| Engl 211a | R. Mohan |
| TTH 2:30-4 | HU III |
The term “postcolonial” has become a complex rubric under which
has been grouped literatures emerging out of varied traditions from far-flung
regions of the world that have in common the history of European colonization.
This course will explore the nature and context of Anglophone postcolonial literature,
paying special attention to some of their common concerns such as: the representation
of first contact, the influence of western education and the English language,
the effects of colonial violence, and the ways identity is shaped by displacement,
migration, or exile. We will also look at specific aesthetic strategies such
as resistance, mimicry, “writing back”, and magic realism that have
come to be associated with this body of literature.

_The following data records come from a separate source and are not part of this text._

First-principles data

DFT (PBE) run on BaPbTi2O6 in Pmm2, No. 25 finished: density = 6.416 g/cm^3, average distance from each atom to its closest neighbor = 2.025 Å, cell length a = 3.908 Å, unit-cell edge length b = 7.806 Å, ⟨d⟩ from the Ba site to its 8 NNs = 2.779 Å
r2SCAN+D3(BJ)-ATM run on TaVSe5 in Pm, No. 6 finished: magnetization M = 0.07 μB per atom
HSE06 hybrid DFT run on zirconium orthosilicate in P-3m1, No. 164 finished: theoretical direct gap E_g,dir = 5.342 eV
DFT-LDA run on wurtzite ZnO in P63mc, -2% uniaxial strain along [1-100] finished: lowest ω_opt(Γ) (< 0 if imaginary) = 87.31 cm⁻¹
BLYP run on titanium mononitride finished: DOS within ~0.2 eV of E_F = 0.459 states/eV per atom, average v_F = 6.567 10⁵ m/s, Hill shear modulus = 172.7 GPa, VRH Young's modulus = 424.5 GPa, single-crystal elastic constant C11 = 517.2 GPa, single-crystal elastic constant C12 = 132.7 GPa [expt.: shear modulus = 210 GPa (polycrystal, 298 K), Young's modulus = 350 GPa, C11 = 625 GPa (cubic), C12 = 165 GPa (cubic)]
DFT (PBEsol) run on niobium tetratelluride in P4/mcc, No. 124 finished: density = 7.012 g/cm^3, average distance from each atom to its closest neighbor = 2.867 Å, cell length a = 6.497 Å, length of lattice vector c = 6.770 Å, ⟨d⟩ from the Nb site to its 8 NNs = 2.867 Å [expt.: a = 6.502, c = 6.836 Å (295 K, powder XRD)]
DFT (PBE) run on KCu2NbSe4 in Ama2, No. 40 (remark: doubtful) finished: direction-averaged hole mass m_h (harmonic mean) = 0.939 m_0
AM05 run on Mo3Fe3Sn2 in Amm2, No. 38, +2.4% uniaxial strain along [001] finished: theoretical band gap E_g = 0.00 eV
MACE-MPA-0 (machine-learned potential) run on HfWO5 in I4mm finished: V/N = 20.0 Å3/atom
PBE+D3(BJ) run on Zr2S3Se in P3m1, No. 156 (remark: doubtful) finished: length of lattice vector c = 12.09 Å
DFT (PBEsol) run on GaAlS3 in C2/m finished: formation energy = -0.88 eV atom⁻¹
DFT (PBEsol) run on GeSi2O6 in C2, No. 5, -1.2% biaxial strain in the (001) plane finished: strain energy = 0.968 meV/atom, mean biaxial stress (tension positive) = -0.983 GPa
MACE-MPA-0 (machine-learned potential) run on L10 NiFe in P4/mmm, No. 123 finished: single-crystal elastic constant C44 = 115.0 GPa, ν (Hill average) = 0.292, polycrystalline P-wave velocity = 5.946 km s⁻¹, polycrystalline transverse sound velocity = 3.225 km s⁻¹, elastic-constant Debye temperature T_D = 476.2 K [expt.: NiFe (alloy, Fm-3m): Debye temperature = 419 K (from elastic constants, from low-temperature single-crystal elastic constants)]
DFT-LDA run on CaBaH4 in P-6m2, No. 187 (remark: doubtful: the gap is so narrow that the bands may be inverted) finished: direction-averaged hole mass m_h (harmonic mean) = 0.253 m_0
PBE+D3(BJ) run on SnO2 in P63mc finished: V/N = 13.3 Å3/atom [expt.: SnO2 (P42/mnm): volume = 11.91 Å³/atom (diffraction)]
DFT-LDA run on MnFePdPt in Pmm2, No. 25 (remark: not the ground state) finished: V/N = 13.2 Å3/atom
DFT (PBEsol) run on CdCuO2 in P4/mmm finished: density = 7.562 g/cm^3, average distance from each atom to its closest neighbor = 2.053 Å, cell length a = 3.831 Å, length of lattice vector c = 3.112 Å, ⟨d⟩ from the Cd site to its 8 NNs = 2.468 Å
DFT (PBE) run on BaYbPBr in R3m, No. 160, -3.6% uniaxial strain along [0001] finished: V/N = 31.6 Å3/atom
PET-OMAD-S (machine-learned potential) run on B2AsSb in P3m1, No. 156 finished: lowest ω_opt(Γ) (< 0 if imaginary) = 86.67 cm⁻¹
r2SCAN meta-GGA run on K4PbO4 in P-1, No. 2, at 1.5 GPa finished: theoretical direct gap E_g,dir = 2.260 eV
PET-OMat-S (machine-learned potential) run on cubic SrVO3 in Pm-3m, -1% biaxial strain in the (110) plane finished: V/N = 11.8 Å3/atom [expt.: unstrained SrVO3 (Pm-3m): volume = 11.33 Å³/atom (diffraction)]
DFT (PBE) run on CrWN2 in P-3m1, No. 164 (remark: doubtful) finished: V/N = 9.2 Å3/atom
PBE0@PBE run on K2Al2SO3 in R-3m, No. 166 finished: theoretical direct gap E_g,dir = 4.820 eV
DFT (PBEsol) run on RbKPtI6 in F-43m, No. 216, +1.5% uniaxial strain along [111] (remark: doubtful: the gap is so narrow that the bands may be inverted) finished: electron effective mass m* = 0.28 m_0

Texts will be selected from the following list:
J.M. Coetzee, Age of Iron
Tsitsi Dangarembga, Nervous Conditions
Jamaica Kincaid, Lucy
David Malouf, Remembering Babylon
Caryl Phillips, Cambridge
Salman Rushdie, Satanic Verses
Wole Soyinka, Death and the King’s Horseman
Zadie Smith, White Teeth
Poetry by Derek Walcott, Kamau Brathwaite, Vikram Seth, Nessim Ezekiel, and
Kamala Das.
Excerpts from critical essays by Aimee CesaireNgugi wa Thiong’o, Homi
Bhabha,Gayatri Spivak, Paul Gilroy, Stiuart Hall and Simon Gikandi
Course Requirements: Five short papers (2-3 pages long), Two essays (5-7 pages long) oral presentation, and active participation in class and Blackboard discussions.
This course satisfies the English Department’s introductory requirement.